Renovated Milwaukee Cathedral Is Dedicated and Reopened
Presiding over what he called one of the church’s biggest ceremonies, Archbishop Rembert G. Weakland, O.S.B., of Milwaukee dedicated the renovated Cathedral of St. John the Evangelist on Feb. 9. The congregation of 950 gave a standing ovation to the archbishop at the start of the two-and-a-half-hour liturgy. The only dissonant note came from a small group of local Catholics who had bitterly fought the $4.5 million renovation, even taking their case to the Vatican. About 20 of them demonstrated with protest signs outside the cathedral before and after the dedication.
Zimbabwe’s Jesuits Offer Sanctuary From Violence
Jesuits working in Zimbabwe promised to turn their churches into safe havens to offer sanctuary to anyone trying to escape the mounting political violence in the country. They also approved a statement condemning the state-sponsored violence in the run-up to Zimbabwe’s presidential elections in March, reported a London-based newspaper, The Catholic Herald. The statement attacks the government’s political indoctrination and manipulation of Zimbabwe’s youth and warns of civil war. In the March 9-10 election, Robert Mugabe, a Catholic who has ruled Zimbabwe since it won independence from Britain in 1980, is running for re-election.
Meanwhile, the Southern African Catholic Bishops’ Conference, at the request of Zimbabwe’s bishops, is keeping silent amid calls for Zimbabwean President Robert Mugabe to step aside in the March elections. The S.A.C.B.C., which includes bishops of Swaziland, Botswana and South Africa, will not comment on a situation in another country against the wishes of that country’s bishops, said Auxiliary Bishop Reginald Cawcutt of Cape Town, conference spokesman.
Russian Orthodox Ask Vatican Official to Cancel Moscow Visit
Protesting the Vatican’s establishment of four dioceses in Russia, the Russian Orthodox Church has asked the Vatican’s top ecumenist to cancel his scheduled visit to Moscow. Cardinal Walter Kasper, president of the Pontifical Council for Promoting Christian Unity, was scheduled to travel to Moscow Feb. 21-22 for meetings with Russian Orthodox Patriarch Alexei II and other top officials. The Vatican defended the creation of the dioceses as a normal administrative act and answered Orthodox criticism in a bluntly worded statement, saying the church has the right to care for all its memberseven in mostly Orthodox countries.
President’s Budget Includes Tuition Tax Credit Option
President Bush’s 2003 budget proposes that parents with children in failing schools receive a refundable education tax credits to pay their child’s tuition at a private school or for costs of transferring their child to a public school in another district. Under the proposal, $2,500 would be available for parents to use for either tuition or other educational costs such as tutoring, books, home computers and special-needs services. Because the tax credit would be refundable, low-income parents who do not pay taxes would still receive the full benefit.

════════

* [Task]:
Answer these questions from the news briefs above.
1. How many people were in the congregation at the dedication of the Milwaukee cathedral?
2. Which newspaper reported the Zimbabwe Jesuits' statement?
3. On what dates was Cardinal Walter Kasper scheduled to travel to Moscow?

* [Data under study]:
════════

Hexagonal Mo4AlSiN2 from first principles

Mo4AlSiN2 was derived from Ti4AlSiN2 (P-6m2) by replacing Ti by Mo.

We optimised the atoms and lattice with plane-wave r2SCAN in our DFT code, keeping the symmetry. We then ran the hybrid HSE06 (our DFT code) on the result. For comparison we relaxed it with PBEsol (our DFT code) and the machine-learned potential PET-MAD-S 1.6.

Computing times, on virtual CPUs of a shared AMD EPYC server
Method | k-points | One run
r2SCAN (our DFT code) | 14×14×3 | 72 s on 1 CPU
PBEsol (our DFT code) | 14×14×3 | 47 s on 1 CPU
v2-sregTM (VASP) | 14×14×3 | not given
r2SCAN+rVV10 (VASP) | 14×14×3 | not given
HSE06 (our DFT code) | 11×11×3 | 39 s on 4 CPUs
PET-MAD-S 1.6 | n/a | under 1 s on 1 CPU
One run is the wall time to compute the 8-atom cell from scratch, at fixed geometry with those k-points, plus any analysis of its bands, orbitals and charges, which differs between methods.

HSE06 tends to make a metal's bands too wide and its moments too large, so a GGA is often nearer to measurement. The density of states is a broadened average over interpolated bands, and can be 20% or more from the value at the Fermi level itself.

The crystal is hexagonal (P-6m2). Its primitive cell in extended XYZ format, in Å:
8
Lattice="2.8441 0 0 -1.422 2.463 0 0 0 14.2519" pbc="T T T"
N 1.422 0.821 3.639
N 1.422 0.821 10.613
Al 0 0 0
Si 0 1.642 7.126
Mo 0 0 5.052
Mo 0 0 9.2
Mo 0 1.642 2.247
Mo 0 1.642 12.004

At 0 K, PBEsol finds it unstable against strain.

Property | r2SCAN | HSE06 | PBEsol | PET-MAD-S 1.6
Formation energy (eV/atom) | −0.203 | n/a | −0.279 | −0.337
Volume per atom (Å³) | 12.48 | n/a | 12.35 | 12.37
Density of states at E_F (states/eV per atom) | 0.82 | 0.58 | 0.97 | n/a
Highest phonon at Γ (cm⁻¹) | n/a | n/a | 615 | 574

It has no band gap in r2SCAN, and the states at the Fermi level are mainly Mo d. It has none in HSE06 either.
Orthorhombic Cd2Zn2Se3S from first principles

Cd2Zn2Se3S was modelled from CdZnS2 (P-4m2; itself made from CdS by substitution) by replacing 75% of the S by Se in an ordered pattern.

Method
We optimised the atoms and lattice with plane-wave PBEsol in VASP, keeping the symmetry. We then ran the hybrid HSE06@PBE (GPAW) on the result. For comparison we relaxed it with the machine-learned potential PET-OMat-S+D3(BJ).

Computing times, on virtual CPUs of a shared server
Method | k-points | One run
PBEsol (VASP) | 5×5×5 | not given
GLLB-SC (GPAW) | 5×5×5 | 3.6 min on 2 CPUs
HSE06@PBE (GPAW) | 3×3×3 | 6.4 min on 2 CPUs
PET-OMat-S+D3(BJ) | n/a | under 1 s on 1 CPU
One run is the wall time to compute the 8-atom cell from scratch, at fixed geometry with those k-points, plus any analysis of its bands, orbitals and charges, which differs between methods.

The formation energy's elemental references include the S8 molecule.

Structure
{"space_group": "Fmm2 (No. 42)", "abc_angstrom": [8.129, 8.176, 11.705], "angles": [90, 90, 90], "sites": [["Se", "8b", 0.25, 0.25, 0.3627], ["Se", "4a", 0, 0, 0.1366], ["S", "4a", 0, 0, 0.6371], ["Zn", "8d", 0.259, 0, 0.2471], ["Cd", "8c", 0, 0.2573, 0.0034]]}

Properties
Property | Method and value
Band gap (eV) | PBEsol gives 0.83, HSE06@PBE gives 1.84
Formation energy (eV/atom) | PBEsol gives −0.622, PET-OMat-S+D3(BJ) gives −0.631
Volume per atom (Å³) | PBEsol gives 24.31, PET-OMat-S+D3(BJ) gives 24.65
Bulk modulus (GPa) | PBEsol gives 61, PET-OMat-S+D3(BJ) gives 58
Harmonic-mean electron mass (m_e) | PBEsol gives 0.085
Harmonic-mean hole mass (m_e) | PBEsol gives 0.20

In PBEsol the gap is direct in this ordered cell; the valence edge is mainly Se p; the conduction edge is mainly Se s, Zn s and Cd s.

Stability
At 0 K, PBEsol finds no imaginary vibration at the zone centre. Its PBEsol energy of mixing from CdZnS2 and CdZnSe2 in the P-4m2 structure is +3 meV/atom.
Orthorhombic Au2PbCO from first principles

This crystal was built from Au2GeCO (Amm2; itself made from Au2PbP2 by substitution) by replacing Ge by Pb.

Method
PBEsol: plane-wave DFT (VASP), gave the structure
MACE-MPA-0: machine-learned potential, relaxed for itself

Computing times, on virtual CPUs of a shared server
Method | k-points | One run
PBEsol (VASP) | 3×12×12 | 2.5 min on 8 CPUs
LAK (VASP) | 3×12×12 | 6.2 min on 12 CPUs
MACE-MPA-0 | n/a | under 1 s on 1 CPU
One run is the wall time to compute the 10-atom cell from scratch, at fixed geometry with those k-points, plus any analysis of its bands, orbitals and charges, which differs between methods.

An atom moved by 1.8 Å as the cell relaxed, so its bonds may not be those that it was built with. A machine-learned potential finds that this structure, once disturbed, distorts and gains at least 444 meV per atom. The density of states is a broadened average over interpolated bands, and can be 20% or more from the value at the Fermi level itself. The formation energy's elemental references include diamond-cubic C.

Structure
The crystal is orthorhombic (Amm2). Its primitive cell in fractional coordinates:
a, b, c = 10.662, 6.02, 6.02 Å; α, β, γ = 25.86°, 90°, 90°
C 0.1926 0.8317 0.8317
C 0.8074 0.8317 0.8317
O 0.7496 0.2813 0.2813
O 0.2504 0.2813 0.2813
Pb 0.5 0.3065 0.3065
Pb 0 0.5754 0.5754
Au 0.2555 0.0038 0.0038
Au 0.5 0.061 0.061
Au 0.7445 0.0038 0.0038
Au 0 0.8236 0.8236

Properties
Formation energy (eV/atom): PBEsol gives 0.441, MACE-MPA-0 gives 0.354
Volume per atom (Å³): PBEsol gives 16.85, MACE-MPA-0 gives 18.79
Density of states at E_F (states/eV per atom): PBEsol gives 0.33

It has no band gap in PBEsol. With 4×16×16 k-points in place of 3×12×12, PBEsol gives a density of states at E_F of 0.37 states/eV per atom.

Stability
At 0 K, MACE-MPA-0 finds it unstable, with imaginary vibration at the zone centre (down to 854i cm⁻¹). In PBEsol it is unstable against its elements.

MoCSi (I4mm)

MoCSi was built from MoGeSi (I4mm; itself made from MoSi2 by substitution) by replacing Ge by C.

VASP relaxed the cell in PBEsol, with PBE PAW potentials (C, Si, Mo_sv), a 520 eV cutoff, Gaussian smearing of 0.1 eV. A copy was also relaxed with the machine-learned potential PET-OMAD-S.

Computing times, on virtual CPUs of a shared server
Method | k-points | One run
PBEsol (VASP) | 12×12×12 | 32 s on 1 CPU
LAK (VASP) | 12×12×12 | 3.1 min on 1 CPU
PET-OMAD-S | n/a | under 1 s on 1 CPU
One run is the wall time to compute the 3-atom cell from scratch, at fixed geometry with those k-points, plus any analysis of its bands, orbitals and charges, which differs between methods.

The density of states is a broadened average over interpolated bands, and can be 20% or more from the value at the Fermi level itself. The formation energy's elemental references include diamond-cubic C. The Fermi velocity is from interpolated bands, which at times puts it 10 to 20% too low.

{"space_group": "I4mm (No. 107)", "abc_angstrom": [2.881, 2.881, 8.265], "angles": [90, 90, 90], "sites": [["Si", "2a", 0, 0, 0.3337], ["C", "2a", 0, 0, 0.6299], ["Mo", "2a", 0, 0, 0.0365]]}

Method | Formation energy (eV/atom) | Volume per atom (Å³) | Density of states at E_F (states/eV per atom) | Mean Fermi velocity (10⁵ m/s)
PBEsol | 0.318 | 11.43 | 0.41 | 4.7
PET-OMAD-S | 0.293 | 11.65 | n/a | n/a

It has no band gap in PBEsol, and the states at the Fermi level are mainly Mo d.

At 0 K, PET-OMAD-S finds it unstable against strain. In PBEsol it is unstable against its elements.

════════

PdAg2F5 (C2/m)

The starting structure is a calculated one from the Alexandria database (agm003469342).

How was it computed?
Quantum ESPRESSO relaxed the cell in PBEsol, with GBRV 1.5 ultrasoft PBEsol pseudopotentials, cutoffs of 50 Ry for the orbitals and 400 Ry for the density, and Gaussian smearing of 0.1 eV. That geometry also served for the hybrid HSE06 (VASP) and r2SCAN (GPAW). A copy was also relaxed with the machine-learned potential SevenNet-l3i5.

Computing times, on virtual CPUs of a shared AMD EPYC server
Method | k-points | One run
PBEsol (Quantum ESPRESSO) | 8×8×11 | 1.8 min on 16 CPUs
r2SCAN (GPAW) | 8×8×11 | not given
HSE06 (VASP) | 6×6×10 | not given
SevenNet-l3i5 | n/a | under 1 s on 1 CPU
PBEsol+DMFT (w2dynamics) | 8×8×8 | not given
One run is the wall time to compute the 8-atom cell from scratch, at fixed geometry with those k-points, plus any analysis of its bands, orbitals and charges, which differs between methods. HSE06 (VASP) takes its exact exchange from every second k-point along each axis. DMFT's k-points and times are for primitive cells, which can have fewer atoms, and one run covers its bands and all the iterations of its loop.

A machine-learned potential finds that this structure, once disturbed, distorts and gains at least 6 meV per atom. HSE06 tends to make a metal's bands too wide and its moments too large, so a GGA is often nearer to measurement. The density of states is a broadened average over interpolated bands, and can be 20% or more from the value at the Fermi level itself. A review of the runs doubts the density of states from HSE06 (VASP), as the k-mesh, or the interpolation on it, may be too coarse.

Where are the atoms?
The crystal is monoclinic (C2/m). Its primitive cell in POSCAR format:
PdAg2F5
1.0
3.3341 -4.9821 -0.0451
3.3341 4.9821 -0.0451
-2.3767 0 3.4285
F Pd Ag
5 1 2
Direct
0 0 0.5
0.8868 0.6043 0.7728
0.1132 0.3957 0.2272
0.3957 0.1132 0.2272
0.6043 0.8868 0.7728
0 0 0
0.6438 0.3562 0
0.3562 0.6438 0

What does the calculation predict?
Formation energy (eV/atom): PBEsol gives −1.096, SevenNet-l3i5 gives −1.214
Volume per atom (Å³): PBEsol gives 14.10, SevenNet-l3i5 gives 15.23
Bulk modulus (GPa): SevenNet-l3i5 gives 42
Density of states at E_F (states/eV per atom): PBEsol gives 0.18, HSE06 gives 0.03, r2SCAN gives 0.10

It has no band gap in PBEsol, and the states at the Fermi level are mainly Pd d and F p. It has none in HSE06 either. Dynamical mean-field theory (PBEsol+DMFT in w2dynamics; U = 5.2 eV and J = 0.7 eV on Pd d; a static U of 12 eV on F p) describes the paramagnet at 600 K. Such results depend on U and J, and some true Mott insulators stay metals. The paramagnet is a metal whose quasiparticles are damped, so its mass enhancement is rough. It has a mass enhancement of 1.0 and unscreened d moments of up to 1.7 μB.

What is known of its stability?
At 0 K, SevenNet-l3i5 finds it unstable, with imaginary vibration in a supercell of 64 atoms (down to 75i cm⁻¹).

════════

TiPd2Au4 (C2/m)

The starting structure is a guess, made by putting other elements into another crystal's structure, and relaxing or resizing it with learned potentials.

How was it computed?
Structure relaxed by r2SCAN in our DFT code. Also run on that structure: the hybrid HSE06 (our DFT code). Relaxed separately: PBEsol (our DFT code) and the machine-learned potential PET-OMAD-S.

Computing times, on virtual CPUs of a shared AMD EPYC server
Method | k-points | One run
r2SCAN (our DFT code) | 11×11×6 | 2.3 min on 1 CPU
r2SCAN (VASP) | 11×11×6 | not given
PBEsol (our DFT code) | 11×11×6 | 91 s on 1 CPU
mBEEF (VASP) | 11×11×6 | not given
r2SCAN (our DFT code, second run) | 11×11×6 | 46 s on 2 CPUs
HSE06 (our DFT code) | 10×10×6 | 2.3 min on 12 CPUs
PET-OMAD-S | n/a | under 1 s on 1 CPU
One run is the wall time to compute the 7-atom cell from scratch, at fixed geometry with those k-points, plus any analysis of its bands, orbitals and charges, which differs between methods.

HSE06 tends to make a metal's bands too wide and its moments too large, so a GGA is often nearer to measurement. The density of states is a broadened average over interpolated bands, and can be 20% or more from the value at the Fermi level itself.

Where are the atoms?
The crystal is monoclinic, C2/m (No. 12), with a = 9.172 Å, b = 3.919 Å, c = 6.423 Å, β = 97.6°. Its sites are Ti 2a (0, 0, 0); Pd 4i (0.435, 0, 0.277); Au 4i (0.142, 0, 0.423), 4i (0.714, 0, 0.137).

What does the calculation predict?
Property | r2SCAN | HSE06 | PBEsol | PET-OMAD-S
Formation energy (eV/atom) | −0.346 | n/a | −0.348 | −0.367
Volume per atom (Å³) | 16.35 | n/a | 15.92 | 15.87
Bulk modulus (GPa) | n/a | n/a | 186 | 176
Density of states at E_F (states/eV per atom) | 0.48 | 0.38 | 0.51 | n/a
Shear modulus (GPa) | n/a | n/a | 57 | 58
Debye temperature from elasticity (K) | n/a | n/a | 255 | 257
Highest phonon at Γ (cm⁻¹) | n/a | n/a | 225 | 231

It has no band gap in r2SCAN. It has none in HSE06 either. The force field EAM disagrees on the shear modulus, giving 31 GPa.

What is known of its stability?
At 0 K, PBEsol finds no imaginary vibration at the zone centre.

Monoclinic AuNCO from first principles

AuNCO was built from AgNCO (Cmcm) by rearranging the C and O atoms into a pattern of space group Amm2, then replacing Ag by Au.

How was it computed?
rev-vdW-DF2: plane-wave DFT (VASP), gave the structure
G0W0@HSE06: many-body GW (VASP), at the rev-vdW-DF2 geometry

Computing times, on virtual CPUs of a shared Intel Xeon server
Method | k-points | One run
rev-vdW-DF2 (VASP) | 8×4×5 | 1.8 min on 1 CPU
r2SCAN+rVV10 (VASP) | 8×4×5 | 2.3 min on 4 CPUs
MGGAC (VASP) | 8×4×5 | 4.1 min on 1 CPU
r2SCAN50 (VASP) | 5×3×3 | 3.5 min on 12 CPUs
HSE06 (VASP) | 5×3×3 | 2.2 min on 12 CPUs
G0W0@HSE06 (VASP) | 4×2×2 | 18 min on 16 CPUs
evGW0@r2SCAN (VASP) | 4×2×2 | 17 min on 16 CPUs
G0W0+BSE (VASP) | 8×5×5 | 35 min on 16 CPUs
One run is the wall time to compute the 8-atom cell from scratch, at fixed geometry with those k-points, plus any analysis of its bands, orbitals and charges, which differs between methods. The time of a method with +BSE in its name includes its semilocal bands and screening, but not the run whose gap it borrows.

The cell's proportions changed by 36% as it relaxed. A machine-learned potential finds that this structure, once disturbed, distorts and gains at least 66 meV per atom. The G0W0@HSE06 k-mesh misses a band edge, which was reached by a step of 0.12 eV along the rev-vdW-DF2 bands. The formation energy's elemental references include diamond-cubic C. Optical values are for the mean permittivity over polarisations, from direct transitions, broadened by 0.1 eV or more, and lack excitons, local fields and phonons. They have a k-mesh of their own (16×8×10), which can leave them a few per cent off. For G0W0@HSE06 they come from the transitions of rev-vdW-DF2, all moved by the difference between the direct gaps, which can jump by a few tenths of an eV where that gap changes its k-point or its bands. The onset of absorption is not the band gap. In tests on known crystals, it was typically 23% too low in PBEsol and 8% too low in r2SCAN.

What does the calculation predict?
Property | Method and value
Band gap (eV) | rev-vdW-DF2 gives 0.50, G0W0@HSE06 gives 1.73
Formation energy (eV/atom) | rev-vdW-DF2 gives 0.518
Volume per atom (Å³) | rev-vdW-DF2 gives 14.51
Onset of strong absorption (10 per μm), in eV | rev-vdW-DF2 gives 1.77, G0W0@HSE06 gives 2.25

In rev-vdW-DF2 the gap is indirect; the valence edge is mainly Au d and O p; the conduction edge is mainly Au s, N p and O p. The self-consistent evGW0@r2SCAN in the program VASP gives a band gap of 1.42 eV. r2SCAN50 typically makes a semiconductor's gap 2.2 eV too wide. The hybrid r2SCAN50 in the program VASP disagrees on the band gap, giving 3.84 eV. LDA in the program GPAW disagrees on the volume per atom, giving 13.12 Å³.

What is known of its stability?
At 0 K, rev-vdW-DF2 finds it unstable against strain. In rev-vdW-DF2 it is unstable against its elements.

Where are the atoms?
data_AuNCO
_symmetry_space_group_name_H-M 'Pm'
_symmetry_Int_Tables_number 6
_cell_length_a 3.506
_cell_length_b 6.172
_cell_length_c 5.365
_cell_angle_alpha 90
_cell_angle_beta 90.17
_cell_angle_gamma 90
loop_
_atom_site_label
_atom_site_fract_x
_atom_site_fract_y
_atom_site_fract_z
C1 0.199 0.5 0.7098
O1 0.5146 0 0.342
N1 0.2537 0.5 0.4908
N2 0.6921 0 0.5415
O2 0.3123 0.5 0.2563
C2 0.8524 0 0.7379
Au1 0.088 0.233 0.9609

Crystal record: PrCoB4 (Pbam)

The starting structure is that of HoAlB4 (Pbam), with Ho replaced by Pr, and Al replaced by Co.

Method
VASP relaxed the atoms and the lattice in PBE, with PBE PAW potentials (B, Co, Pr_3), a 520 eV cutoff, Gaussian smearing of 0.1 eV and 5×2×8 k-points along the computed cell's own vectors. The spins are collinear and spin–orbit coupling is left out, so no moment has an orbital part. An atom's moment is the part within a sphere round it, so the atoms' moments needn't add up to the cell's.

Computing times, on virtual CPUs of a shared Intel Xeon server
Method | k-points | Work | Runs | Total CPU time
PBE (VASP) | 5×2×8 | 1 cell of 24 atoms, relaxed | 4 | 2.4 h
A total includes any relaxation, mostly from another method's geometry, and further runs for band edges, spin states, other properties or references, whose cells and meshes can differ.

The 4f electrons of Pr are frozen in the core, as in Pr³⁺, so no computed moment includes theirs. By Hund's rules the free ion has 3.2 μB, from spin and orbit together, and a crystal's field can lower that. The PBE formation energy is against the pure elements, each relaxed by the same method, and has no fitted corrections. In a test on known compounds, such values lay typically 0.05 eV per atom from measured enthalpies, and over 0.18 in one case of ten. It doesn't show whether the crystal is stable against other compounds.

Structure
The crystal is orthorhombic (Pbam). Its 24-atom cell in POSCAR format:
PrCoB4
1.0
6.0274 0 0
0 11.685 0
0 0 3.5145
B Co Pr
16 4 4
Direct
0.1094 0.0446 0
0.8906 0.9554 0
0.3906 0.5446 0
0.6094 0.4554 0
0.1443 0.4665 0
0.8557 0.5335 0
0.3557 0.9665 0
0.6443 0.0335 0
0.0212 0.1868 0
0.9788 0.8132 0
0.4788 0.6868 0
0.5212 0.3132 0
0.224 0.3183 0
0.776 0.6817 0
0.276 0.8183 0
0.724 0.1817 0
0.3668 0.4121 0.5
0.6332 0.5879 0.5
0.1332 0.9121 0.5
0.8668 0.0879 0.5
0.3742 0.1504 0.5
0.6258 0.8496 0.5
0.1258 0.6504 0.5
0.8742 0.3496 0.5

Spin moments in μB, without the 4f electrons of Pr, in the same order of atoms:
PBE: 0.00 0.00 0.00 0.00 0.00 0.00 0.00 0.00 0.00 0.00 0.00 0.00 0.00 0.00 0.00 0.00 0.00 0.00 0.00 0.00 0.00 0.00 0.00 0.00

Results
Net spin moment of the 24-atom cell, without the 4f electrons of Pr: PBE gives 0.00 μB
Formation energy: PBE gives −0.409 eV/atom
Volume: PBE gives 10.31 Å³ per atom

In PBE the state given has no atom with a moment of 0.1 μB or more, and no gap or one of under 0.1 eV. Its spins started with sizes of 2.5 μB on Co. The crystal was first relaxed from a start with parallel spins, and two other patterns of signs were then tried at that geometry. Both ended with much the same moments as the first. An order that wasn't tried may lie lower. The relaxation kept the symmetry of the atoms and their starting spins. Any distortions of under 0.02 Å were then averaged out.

════════

* [Solution for this task]:
1. 950
2. The Catholic Herald
3. Feb. 21-22